Methods for forecasting time series are a critical aspect of the understanding and control of complex networks. When the model of the network is unknown, nonparametric methods for prediction have been developed, based on concepts of attractor reconstruction pioneered by Takens and others. In this Rapid Communication we consider how to make use of a subset of the system equations, if they are known, to improve the predictive capability of forecasting methods. A counterintuitive implication of the results is that knowledge of the evolution equation of even one variable, if known, can improve forecasting of all variables. The method is illustrated on data from the Lorenz attractor and from a small network with chaotic dynamics.

Figure 1

Using one equation from the Lorenz system, the data set is interpolated to reconstruct all of the system variables at subsample intervals. (a) Measured data $y$ values (black circles) are interpolated by the multistep equation solver (gray circles), approximately matching the exact solution of the Lorenz equations (gray line). At each interpolation step, we use delay coordinates of the $y$ variable to reconstruct the corresponding (unmodeled) (b) $x$ and (c) $z$ variables. In (b) and (c), the reconstructed $x$ and $z$ variables (gray circles) are compared to the exact solution (gray line).

Figure 2

Forecasting an individual trajectory of the Lorenz-63 $y$ variable. Using the equation to supplement the forecast (gray circles) is more accurate than the direct forecast method alone (open circles). The black curve is the true $y$ trajectory and the black circles on the black curve denote the sampling rate ($h=0.2$).

Figure 3

Forecasting error statistics versus prediction horizon $T$ for the Lorenz-63 (a) $y$, (b) $x$, and (c) $z$ trajectories over 5000 realizations (standard error is less than $0.15$ at all forecast horizons). The data set consists of 2000 points sampled at $h=0.2$. Using our knowledge of the $y$ equation, we can interpolate the training data at subsample step size $k=0.02$ and supplement the original training set.

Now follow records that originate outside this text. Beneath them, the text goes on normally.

According to DFT-LDA, a two-dimensional (2D) nanosheet of VSnS₄ (space group P2/m) (number of layers: 1) has an E_vac − E_F of 6.06 eV.

At the r2SCAN meta-GGA level, the (111) surface of Cs2PtI6 (space group Fm-3m) (19.5 Å film) shows a mean distance to the closest neighbouring atom of 2.999 angstrom, a film thickness measured between the outermost atomic centers of 16.51 angstrom and a minimum distance between any two atoms of 2.698 angstrom.

At the PBE+D3(BJ) level, SnGeBi4Te8 (space group Cm) shows a theoretical electronic band gap of 0.20 eV.

At the AM05 level, ordered In₀.₅Ga₀.₅Sb(010) surface (space group Cm) (slab thickness = 14.1 Å) shows an electronic density of states near the Fermi level (within about 0.2 eV) of 0.413 states/eV per atom.

According to HSE06 hybrid DFT, wurtzite CdS (space group P63mc) has a theoretical smallest direct gap of 2.297 eV. As measured, CdS (P63mc) has a band gap of 2.5 eV (wurtzite).

According to DFT-LDA, the point defect Ge_Si (next to 2 Co, 2 Ni and 6 Si) in CoNi₃Si₈ (space group Cmmm) (12.5% Ge doping) has an electronic density of states near the Fermi level (within about 0.4 eV) of 0.210 states/eV per atom.

At the WC level, the neutral point defect V_Ge in rutile germanium dioxide (24-atom supercell) shows a theoretical largest energy gap near the Fermi level of 1.599 eV and a theoretical HOMO-LUMO gap of 0.000 eV. Experimentally, undoped GeO2 (rutile, P42/mnm) has a band gap of 4.68 eV (10 K, optical absorption).

According to PBE+D3(BJ), a neutral Se-on-W antisite (next to 3 S and 3 Se) in WSeS (space group P-6m2) (36-atom cell) has a theoretical HOMO-LUMO gap of 0.000 eV.

At the r2SCAN meta-GGA level, the (001) surface of Ni3Sn4 (space group C2/m) (15.0 Å film) shows an electronic density of states near the Fermi level (within about 0.2 eV) of 0.544 states/eV per atom.

At the DFT (PBE) level, BiSi₂NbO₈(100) surface (space group I-4m2) (slab thickness = 6.9 Å) shows a mean distance to the closest neighbouring atom of 1.730 angstrom, a film thickness measured between the outermost atomic centers of 5.898 angstrom and a minimum distance between any two atoms of 1.603 angstrom.

At the DFT (PBEsol) level, the point defect Ge_Sb (site 5 of 5) in ordered Ga₀.₆In₀.₄Sb (space group R3m) (5% Ge doping) shows an electronic density of states near the Fermi level (within about 0.4 eV) of 0.108 states/eV per atom.

According to DFT (PBEsol), MoRh(11-20) surface (space group P-6m2) (slab thickness = 5.5 Å) has a surface formation energy of 2.94 J/m².

According to PBEsol+D3, the neutral point defect V_Al (site 1 of 4) in Al₈C₃Si₃ (space group P-1) (28-atom supercell, elemental reference states) (remark: doubtful: it includes the strain energy of another functional's geometry) has a defect formation enthalpy ΔH_f of 0.70 eV.

According to r2SCAN meta-GGA, the point defect Cd_Sn in AgCu₂Sn (space group P-6m2) (on 1 of 8 sublattice sites) has an a-axis lattice constant of 4.115 angstrom, a unit-cell parameter c of 4.844 angstrom, an average distance from the dopant site to its 6 nearest neighbors of 2.716 angstrom and a change in cell volume per atom of 0.022 %.

At the MACE-MPA-0 (machine-learned potential) level, CoPtSi₂ (space group P2₁) (remark: without LO-TO splitting) shows a top zone-centre optical mode of 341 cm^-1.

According to PET-OMat-S (machine-learned potential), the point defect In_Al (4-fold site) in SrAl₄ (space group I4/mmm) (on 1 of 20 sublattice sites) has a substitutional energy of 0.06 eV.

At the DFT (PBEsol) level, ordered Ge₀.₅Sn₁.₅SiN₄ (space group Pm) shows an incompressibility of 148 GPa.

At the PBE+D4 level, the (110) surface of beta-cristobalite SiO2 (space group I-42d) (12.5 Å film) shows an IP of 8.40 eV. As measured, SiO2 (amorphous) has an ionisation energy of 9.4 eV.

According to r2SCAN+rVV10, Sn4Si4C5Ge3 (space group Pm) has an electronic density of states near the Fermi level (within about 0.4 eV) of 0.119 states/eV per atom.

At the TPSS level, zinc-blende aluminum phosphide(110) surface (space group F-43m) (slab thickness = 9.6 Å) shows an IP of 5.77 eV.

According to DFT-LDA, SnGe₄Si (space group P3m1) has a theoretical electronic band gap of 0.00 eV.

According to PBE+D3(BJ), ordered Ge₀.₅Si₀.₅O₂(001) surface (space group P2₁) (slab thickness = 21.4 Å) has an EA of 5.52 eV.

According to PBE+D3(BJ), the point defect Re_Mo in ordered Mo₀.₅W₀.₅S₂ (space group P-6m2) (biaxial ε_∥ = -1% on (0001), doping level 1/4) has an a-axis lattice constant of 3.119 angstrom, a unit-cell parameter c of 12.10 angstrom, an average distance from the dopant site to its 6 nearest neighbors of 2.389 angstrom and a change in cell volume per atom of -0.410 %.

At the LDA (VWN) level, ordered Al₀.₅In₀.₅GaO₃ (space group R3) (remark: doubtful: it includes the strain energy of another functional's geometry) shows a ΔE_mix vs. R3 AlGa₃O₆ and R3 AlIn₃O₆ of 13.08 meV/atom.

According to DFT (PBEsol), the neutral point defect V_O in cubic perovskite calcium titanate (40-atom supercell) has a theoretical largest energy gap near the Fermi level of 2.167 eV and a theoretical HOMO-LUMO gap of 0.000 eV. Experiment gives undoped CaTiO3 (perovskite, Pnma) a band gap of 3.56 eV.

At the DFT (PBE) level, ordered Hf₀.₂₅Zr₀.₂₅Ti₀.₅O₂ (space group I-4m2) shows a maximum phonon frequency at Γ (simulation cell) of 883.9 cm^-1.

According to r2SCAN meta-GGA, monoclinic Ba₂BiTaO₆(010) surface (slab thickness = 12.2 Å) has an EA of 2.40 eV.

At the RPBE level, In4Y2ScAlN8 (space group P3m1) shows a CBM effective mass of 0.18 m_0.

At the DFT (PBEsol) level, KAlTe₂(101) surface (space group I4/mcm) (slab thickness = 5.3 Å) shows a theoretical smallest direct gap of 2.365 eV.

At the revPBE level, the (100) surface of rutile SnO2 (space group P42/mnm) (7.2 Å film) (remark: doubtful: it includes the strain energy of another functional's geometry) shows a surface formation energy of 0.91 J/m².

At the DFT-LDA level, a two-dimensional (2D) nanosheet of PbBr₂ (lead bromide) (space group Cmce) (number of layers: 1) shows an EA of 4.61 eV.

At the r2SCAN meta-GGA level, the neutral point defect V_As in In₃P₂As (space group P3m1) (24-atom supercell) (remark: doubtful: the moment doesn't fit the electron count, so bands are partly filled on this k-mesh) shows a M_tot per cell of 0.564 Bohr magnetons and a largest on-site spin moment of 0.039 Bohr magnetons.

Computed values

compound; symmetry; system; method; remark; result; experiment
NbTa2TiC4; Pmm2; -; PBEsol; -; "density of states N(E) averaged over approximately EF ± 0.2 eV 0.337 states/eV per atom; Hill shear modulus 222.1 GPa; Hill-averaged Young's modulus 540.7 GPa; VRH Poisson's ratio 0.217; longitudinal wave velocity of the polycrystalline aggregate 7.595 km/s; transverse sound velocity vt of the polycrystalline aggregate 4.565 km/s"; -
Al7P4As3; R3; -; PBEsol; -; "transverse sound velocity vt of the polycrystalline aggregate 3.801 km/s; Debye temperature (elastic) 453.6 K"; -
In2CdGeN4; I-42m; -; r2SCAN; without LO-TO splitting; top zone-centre optical mode 708 cm-1; -
Cd3MgSeTe3; P3m1; +1.5% uniaxial strain along [11-20]; PBEsol+D3(BJ); -; V/N 31.2 Å³ per atom; -
ZnCu4Hf; F-43m; -; PBEsol; -; V/N 13.2 Å³ per atom; -
CaCd3Zn; I4mm; -; PBEsol; -; E_form -0.20 eV atom⁻¹; -
Cd2Hg2Se3Te; Pm; -; Stillinger-Weber (force field); -; V/N 29.4 Å³ per atom; -
InTlRbCsO4; P2/m; -; HSE06; -; theoretical E_gap 2.43 eV; -
Al5GaP3Sb3; Pmm2; -; mTASK; -; orientationally averaged effective hole mass (harmonic average) 0.266 m_0; -
PdCu2Ag; P4/mmm; on the lattice of PdCu2In; vdW-DF3-opt1; -; mean Fermi velocity ⟨vF⟩ 7.392 10⁵ m/s; -
CuFrO2; Cmcm; -; HSE06; -; theoretical E_gap 2.93 eV; -
ThSi2-type YSi2; I41/amd; -1.5% biaxial strain in the (110) plane; PBEsol; -; V/N 18.3 Å³ per atom; unstrained YSi2 (P6/mmm): volume = 17.53 Å³/atom (diffraction)
W5Ta; Cmmm; -; CHGNet 0.3.0 (machine-learned potential); -; frequency of the lowest Γ-point optical mode (negative values denote imaginary frequencies) 59.68 cm-1; -
LaYAgAl; P4mm; -; LDA; -; "density of states N(E) averaged over approximately EF ± 0.2 eV 0.764 states/eV per atom; mean Fermi velocity ⟨vF⟩ 3.034 10⁵ m/s"; -
Ga4NAs2P; P3m1; -; PBEsol; -; density of states N(E) averaged over approximately EF ± 0.2 eV 0.077 states/eV per atom; -
Zn3Hg2S4Se; I-4m2; -; r2SCAN; -; "density 5.925 g/cm³; average distance from each atom to its closest neighbor 2.422 angstrom; a-axis length 3.958 angstrom; unit-cell parameter c 28.79 angstrom; average distance from the Hg site to its 4 nearest neighbors 2.597 angstrom"; -
CoHf2; I4/mcm; -; rVV10; -; E_form -0.30 eV atom⁻¹; -
AlGaS3; R3c; -; r2SCAN; doubtful; electron effective mass m* 0.50 m_0; -
CsGeFBr2; P21/m; -; r2SCAN; -; E_form -1.76 eV atom⁻¹; -
AlPtTa; F-43m; -1.2% uniaxial strain along [110]; mBEEF; -; "strain energy 1.971 meV per atom; uniaxial tensile stress (negative in compression) -2.888 GPa"; -
CdPb3Se3Te; R3m; -; PBEsol; -; frequency of the lowest Γ-point optical mode (negative values denote imaginary frequencies) 32.00 cm-1; -
V2CO; R3m; -; revTPSS; -; V/N 9.0 Å³ per atom; -
BaAs; P-6m2; on the lattice of BaSb; PET-OMAD-S (machine-learned potential); -; frequency of the lowest Γ-point optical mode (negative values denote imaginary frequencies) 47.78 cm-1; -
oxygen; Cmme; -; rVV10; doubtful: it relaxed to a cell whose proportions differ from the given one's by over 8%; theoretical E_gap 0.68 eV; -
L12 Pd3Ti; -; +1% biaxial strain in the (001) plane; WC; -; "density of states N(E) averaged over approximately EF ± 0.2 eV 0.607 states/eV per atom; mean Fermi velocity ⟨vF⟩ 2.018 10⁵ m/s; strain energy 2.818 meV per atom; mean in-plane stress σ∥ (positive = tensile) 2.790 GPa"; -
BiInO4; Cmmm; -; r2SCAN; doubtful: two programs disagree under PBEsol; frequency of the lowest Γ-point optical mode (negative values denote imaginary frequencies) 72.28 cm-1; -
YAgSn; P-6m2; -; PBEsol; -; "bulk resistivity × MFP, directional mean 57.27 10⁻¹⁶ Ω m²; in-plane ρ0 × λ (⊥ c) 44.39 10⁻¹⁶ Ω m²; ρλ figure of merit for c-axis transport 136.3 10⁻¹⁶ Ω m²; VRH Poisson's ratio 0.255; longitudinal wave velocity of the polycrystalline aggregate 4.324 km/s; transverse sound velocity vt of the polycrystalline aggregate 2.480 km/s"; -
Tl5Cl2Br3; C2/m; -; r2SCAN; -; average nearest-neighbor distance around Tl (CN = 6) 3.292 angstrom; -
GaTlFr2Cl6; Fm-3m; -; PBEsol+SOC; -; bulk modulus B0 23 GPa; -
indium(III) oxide; Pbcn; +4.5% biaxial strain in the (001) plane; r2SCAN; without LO-TO splitting; top zone-centre optical mode 618 cm-1; unstrained In2O3 (cubic bixbyite, Ia-3): highest zone-centre phonon = 636.2 cm⁻¹ (single crystal, 10 K, Raman spectroscopy)
Ce2N2Se; P-3m1; -; PBEsol+SOC; without LO-TO splitting; top zone-centre optical mode 459 cm-1; -
HfCrAg; P4/nmm; -; WC; -; density of states N(E) averaged over approximately EF ± 0.2 eV 0.673 states/eV per atom; -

Direct forecasting using this interpolated data set (lower trace) outperforms direct forecasting with access to only the original data set (upper trace). Note the finer forecasting resolution of the lower trace. (d) Even under a moderate amount of observational noise (8% of the standard deviation), our hybrid forecasting offers better short-term prediction of the $y$ variable than the nonparametric forecast.

Figure 4

Improved short-term forecasting of a small network. (a) Example interpolation of one node from the four node chaotic network driven by Lorenz-63. The data set (black circles) is used to interpolate Lorenz-96 (gray circles). (b) At each step of the interpolation, delay coordinates reconstruct the unmodeled Lorenz-63 forcing term (gray circles). (c) Mean forecasting error of the chaotic network over 300 realizations. Standard error is less than $0.01$ at all forecast horizons. (Fewer realizations were necessary compared with Fig. 3 due to smaller variation in the dynamics.) Direct forecasting using this interpolated data set (lower trace) outperforms direct forecasting with access to only the original data set (upper trace).